Classy cowboy

THE Diary was sad to hear of the death of country crooner Sydney Devine, a performer with a huge fan base who never took himself too seriously.

It was a longstanding Scottish tradition to fondly poke fun at his musical abilities, though he was also revered in certain quarters. There can’t be many Western warblers who have poems named after them, but Sydney did.

Stephen Watt, Dumbarton FC’s poet-in-residence, once wrote a verse celebrating Alba’s musical heritage. It was titled: ‘Scottish Elements Are Conceived from the Glitter of Sydney Devine’s Tour Jacket.’

The Diary believes Watt’s stirring Sydneyfied ode is our nation’s very own Waste Land… with a few extra rhinestones, of course.

When in Rome…

A FEW years ago Gordon Fisher from Stewarton arranged to meet a pal for beers in Glasgow city centre, with both blokes intent on visiting a watering hole neither had been to before.

Gordon’s friend revealed he had recently spotted a new Italian wine bar which looked promising. “It's called Albarone's," he said.

The two chaps duly met at Central Station, then Gordon’s chum guided him round the corner to be confronted by Scotland’s premier Italian drinking establishment… All Bar One.

Shivery sci-fi

WE’RE devising literary names for those splendid gritter trucks currently zapping the ice from paths and roads. Harry Shaw from Airdrie has two suggestions, reflecting both the chilly weather and the dystopian era we are living through:

Brrrrrrrave New World.

Minus Nineteen Eighty Four.

Exercise 1 ▸ In the diary column, what post does Stephen Watt hold at Dumbarton FC?
Exercise 2 ▸ Name every person the diary column identifies by name.

Information supplied ▸
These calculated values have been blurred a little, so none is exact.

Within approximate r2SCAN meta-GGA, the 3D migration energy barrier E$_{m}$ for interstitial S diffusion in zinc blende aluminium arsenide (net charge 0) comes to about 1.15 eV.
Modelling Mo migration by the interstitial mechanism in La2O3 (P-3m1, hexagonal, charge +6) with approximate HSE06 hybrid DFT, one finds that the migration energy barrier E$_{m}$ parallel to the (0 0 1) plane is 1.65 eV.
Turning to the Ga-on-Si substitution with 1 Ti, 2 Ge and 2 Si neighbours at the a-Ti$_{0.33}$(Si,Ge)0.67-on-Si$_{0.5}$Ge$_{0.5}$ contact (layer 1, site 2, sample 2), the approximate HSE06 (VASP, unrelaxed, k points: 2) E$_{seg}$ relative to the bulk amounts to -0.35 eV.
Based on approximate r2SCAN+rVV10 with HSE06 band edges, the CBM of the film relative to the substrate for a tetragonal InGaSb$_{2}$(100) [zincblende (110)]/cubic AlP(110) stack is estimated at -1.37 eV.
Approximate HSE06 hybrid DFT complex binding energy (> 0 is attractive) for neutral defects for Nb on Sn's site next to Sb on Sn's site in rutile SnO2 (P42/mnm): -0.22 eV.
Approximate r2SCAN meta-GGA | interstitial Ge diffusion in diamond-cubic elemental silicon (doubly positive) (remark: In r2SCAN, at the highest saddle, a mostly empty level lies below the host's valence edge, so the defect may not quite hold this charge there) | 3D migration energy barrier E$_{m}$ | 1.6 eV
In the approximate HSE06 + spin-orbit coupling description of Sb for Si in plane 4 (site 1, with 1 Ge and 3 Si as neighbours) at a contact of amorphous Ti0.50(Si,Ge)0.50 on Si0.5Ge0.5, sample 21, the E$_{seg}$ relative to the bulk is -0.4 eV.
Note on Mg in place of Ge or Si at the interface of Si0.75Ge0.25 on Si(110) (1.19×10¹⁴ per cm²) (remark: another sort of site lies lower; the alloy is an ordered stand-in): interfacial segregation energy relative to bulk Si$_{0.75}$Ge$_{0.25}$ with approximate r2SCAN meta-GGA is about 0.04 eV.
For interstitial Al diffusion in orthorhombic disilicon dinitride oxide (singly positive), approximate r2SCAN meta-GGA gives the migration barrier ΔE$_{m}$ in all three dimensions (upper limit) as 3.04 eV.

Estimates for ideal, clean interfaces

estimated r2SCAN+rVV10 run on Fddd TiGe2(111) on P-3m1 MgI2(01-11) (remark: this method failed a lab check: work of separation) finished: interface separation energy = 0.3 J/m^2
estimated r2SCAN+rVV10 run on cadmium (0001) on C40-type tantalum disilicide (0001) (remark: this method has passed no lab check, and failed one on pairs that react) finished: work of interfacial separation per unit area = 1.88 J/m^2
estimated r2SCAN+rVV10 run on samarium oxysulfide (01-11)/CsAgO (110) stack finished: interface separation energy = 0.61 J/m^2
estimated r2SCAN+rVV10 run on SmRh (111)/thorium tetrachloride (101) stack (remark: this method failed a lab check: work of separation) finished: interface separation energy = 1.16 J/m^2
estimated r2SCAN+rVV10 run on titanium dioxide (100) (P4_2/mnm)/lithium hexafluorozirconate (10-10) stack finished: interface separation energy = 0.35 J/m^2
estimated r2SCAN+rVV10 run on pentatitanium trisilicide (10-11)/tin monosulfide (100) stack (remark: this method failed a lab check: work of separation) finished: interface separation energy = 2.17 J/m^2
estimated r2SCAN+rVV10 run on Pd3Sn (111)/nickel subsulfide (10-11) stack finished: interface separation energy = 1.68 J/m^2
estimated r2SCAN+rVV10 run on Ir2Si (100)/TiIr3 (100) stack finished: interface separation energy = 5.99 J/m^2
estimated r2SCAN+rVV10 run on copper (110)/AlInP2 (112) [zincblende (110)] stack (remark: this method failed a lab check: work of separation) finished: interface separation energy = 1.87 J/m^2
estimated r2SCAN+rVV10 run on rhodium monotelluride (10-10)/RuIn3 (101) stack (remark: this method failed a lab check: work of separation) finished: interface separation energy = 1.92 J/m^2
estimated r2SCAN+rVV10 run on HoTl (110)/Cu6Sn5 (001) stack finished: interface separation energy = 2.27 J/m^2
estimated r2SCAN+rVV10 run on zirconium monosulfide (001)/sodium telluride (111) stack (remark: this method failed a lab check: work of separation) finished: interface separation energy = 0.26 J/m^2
---
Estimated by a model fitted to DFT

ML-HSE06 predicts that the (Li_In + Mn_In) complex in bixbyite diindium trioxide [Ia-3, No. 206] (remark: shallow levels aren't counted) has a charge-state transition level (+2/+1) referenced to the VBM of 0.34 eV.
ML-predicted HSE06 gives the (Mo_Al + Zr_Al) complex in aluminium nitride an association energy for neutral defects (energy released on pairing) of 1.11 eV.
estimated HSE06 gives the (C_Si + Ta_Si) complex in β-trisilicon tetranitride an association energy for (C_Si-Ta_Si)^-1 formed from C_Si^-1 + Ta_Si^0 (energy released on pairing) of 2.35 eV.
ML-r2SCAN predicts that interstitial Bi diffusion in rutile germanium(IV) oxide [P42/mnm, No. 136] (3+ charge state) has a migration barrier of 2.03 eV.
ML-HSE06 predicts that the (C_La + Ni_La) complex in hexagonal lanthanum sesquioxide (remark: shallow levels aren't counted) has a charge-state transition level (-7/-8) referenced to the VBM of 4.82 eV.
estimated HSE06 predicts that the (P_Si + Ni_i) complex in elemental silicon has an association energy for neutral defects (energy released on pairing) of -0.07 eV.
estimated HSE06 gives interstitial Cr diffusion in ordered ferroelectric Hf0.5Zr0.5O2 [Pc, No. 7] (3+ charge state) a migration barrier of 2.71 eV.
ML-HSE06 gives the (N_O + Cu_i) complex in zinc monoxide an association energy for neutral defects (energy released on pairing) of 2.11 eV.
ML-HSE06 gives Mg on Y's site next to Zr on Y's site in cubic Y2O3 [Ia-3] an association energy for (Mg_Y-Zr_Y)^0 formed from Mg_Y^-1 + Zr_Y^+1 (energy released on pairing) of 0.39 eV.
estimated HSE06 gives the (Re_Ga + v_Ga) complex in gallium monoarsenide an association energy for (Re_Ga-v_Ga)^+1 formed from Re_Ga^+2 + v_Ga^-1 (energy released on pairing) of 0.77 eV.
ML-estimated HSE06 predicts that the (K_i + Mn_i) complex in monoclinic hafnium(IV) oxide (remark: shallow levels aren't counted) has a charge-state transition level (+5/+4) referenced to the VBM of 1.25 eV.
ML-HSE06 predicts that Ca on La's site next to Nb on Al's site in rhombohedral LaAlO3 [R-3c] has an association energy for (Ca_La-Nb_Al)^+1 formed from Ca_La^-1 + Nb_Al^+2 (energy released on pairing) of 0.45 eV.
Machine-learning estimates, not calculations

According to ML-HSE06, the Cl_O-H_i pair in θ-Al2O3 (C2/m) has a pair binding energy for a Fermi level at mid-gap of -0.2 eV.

Written answer 1 ▸ Poet-in-residence.

Written answer 2 ▸ Sydney Devine, Stephen Watt, Gordon Fisher, Harry Shaw